## Problem to work on
According to the passage on servers 506 and modeling tool 508, which four kinds of modules does processing unit 532 include?

Servers 506 are capable of transferring drilling data, such as logs, drilling events, trajectory, and/or other oilfield data, such as seismic data, production/injection data, pressure data, historical data, economics data, or other data that may be of use during analysis. The type of server is not intended to limit the invention. Preferably system 500 is adapted to function with any type of server that may be employed.
Servers 506 communicate with modeling tool 508 as indicated by communication links 510. As indicated by the multiple arrows, servers 506 may have separate communication links with modeling tool 508. One or more of the servers of servers 506 may be combined or linked to provide a combined communication link.
Servers 506 collect a wide variety of data. The data may be collected from a variety of channels that provide a certain type of data, such as well logs. The data from servers 506 is passed to modeling tool 508 for processing. Servers 506 may be used to store and/or transfer data.
Modeling tool 508 is operatively linked to surface unit 502 for receiving data therefrom. In some cases, modeling tool 508 and/or server(s) 506 may be positioned at wellsite 504. Modeling tool 508 and/or server(s) 506 may also be positioned at various locations. Modeling tool 508 may be operatively linked to surface unit 502 via server(s) 506. Modeling tool 508 may also be included in or located near surface unit 502.
Modeling tool 508 includes interface 503, processing unit 532, modeling unit 548, data repository 534 and data rendering unit 536. Interface 503 communicates with other components, such as servers 506. Interface 503 may also permit communication with other oilfield or non-oilfield sources. Interface 503 receives the data and maps the data for processing. Data from servers 506 typically streams along predefined channels that may be selected by interface 503.
As depicted in
Processing unit 532 includes formatting modules 540, processing modules 542, coordinating modules 544, and utility modules 546. These modules are designed to manipulate the oilfield data for real-time analysis.
Formatting modules 540 are used to conform data to a desired format for processing. Incoming data may need to be formatted, translated, converted or otherwise manipulated for use. Formatting modules 540 are configured to enable the data from a variety of sources to be formatted and used so that it processes and displays in real time.

## Raw data
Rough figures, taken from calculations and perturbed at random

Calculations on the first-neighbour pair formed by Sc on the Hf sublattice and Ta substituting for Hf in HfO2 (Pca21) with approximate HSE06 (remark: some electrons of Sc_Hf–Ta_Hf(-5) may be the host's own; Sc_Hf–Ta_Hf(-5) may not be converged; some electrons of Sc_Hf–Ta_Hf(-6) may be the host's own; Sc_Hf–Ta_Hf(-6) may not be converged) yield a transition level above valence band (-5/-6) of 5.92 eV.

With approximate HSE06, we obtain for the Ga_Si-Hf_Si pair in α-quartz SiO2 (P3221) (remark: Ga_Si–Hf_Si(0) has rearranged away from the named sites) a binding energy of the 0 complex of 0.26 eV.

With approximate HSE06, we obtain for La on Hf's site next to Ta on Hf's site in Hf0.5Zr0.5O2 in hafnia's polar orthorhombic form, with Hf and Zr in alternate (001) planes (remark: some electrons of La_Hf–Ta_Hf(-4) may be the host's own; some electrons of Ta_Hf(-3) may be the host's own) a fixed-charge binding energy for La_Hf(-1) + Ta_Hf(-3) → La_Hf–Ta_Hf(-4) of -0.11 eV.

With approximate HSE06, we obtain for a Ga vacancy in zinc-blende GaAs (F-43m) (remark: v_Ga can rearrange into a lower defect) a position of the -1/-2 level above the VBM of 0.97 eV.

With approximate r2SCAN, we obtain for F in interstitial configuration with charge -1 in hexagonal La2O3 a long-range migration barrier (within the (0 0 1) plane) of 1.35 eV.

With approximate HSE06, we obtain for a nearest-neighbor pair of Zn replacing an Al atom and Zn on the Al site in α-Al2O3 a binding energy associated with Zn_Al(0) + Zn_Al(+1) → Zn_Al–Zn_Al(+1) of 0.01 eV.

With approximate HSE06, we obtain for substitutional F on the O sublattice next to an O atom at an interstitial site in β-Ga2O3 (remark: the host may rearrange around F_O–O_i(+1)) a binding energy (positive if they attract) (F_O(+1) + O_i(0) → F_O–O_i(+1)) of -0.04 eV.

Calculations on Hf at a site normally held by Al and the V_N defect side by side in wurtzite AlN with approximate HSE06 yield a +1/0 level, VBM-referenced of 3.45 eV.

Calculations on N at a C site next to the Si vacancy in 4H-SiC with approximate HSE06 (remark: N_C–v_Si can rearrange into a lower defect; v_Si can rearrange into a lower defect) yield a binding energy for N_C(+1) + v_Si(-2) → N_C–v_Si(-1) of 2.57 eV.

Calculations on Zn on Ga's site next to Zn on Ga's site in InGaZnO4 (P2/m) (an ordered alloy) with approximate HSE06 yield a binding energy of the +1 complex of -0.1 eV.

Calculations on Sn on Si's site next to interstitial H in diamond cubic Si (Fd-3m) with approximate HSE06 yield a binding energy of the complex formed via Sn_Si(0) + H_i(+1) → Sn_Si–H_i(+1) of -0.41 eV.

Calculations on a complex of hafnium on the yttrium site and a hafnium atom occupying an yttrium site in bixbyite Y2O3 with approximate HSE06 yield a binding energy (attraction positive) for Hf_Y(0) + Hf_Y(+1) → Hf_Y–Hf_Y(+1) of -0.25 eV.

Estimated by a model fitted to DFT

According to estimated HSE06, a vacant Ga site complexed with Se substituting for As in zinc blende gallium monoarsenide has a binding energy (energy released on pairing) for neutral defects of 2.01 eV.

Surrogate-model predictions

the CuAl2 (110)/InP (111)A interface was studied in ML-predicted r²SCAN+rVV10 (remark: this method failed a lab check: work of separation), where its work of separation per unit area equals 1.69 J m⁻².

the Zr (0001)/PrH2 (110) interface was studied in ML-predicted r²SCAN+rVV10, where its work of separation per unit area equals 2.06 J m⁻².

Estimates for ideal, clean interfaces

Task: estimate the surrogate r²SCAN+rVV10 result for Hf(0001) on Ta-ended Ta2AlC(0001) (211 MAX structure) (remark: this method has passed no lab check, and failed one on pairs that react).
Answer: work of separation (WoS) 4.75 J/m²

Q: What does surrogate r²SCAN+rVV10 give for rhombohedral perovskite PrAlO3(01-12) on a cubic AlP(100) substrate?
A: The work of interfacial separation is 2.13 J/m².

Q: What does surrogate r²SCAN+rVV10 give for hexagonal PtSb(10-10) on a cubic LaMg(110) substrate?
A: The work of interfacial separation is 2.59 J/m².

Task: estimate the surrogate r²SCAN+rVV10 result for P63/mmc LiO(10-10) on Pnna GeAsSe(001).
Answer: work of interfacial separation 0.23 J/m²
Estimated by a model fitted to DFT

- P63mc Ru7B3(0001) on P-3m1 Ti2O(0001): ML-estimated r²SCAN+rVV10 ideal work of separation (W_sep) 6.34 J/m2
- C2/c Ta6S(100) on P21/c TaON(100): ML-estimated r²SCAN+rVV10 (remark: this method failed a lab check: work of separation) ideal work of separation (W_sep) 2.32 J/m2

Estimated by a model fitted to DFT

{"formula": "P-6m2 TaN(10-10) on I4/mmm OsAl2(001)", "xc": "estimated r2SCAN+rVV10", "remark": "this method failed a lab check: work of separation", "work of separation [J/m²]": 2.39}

## Response below
Formatting modules 540, processing modules 542, coordinating modules 544, and utility modules 546.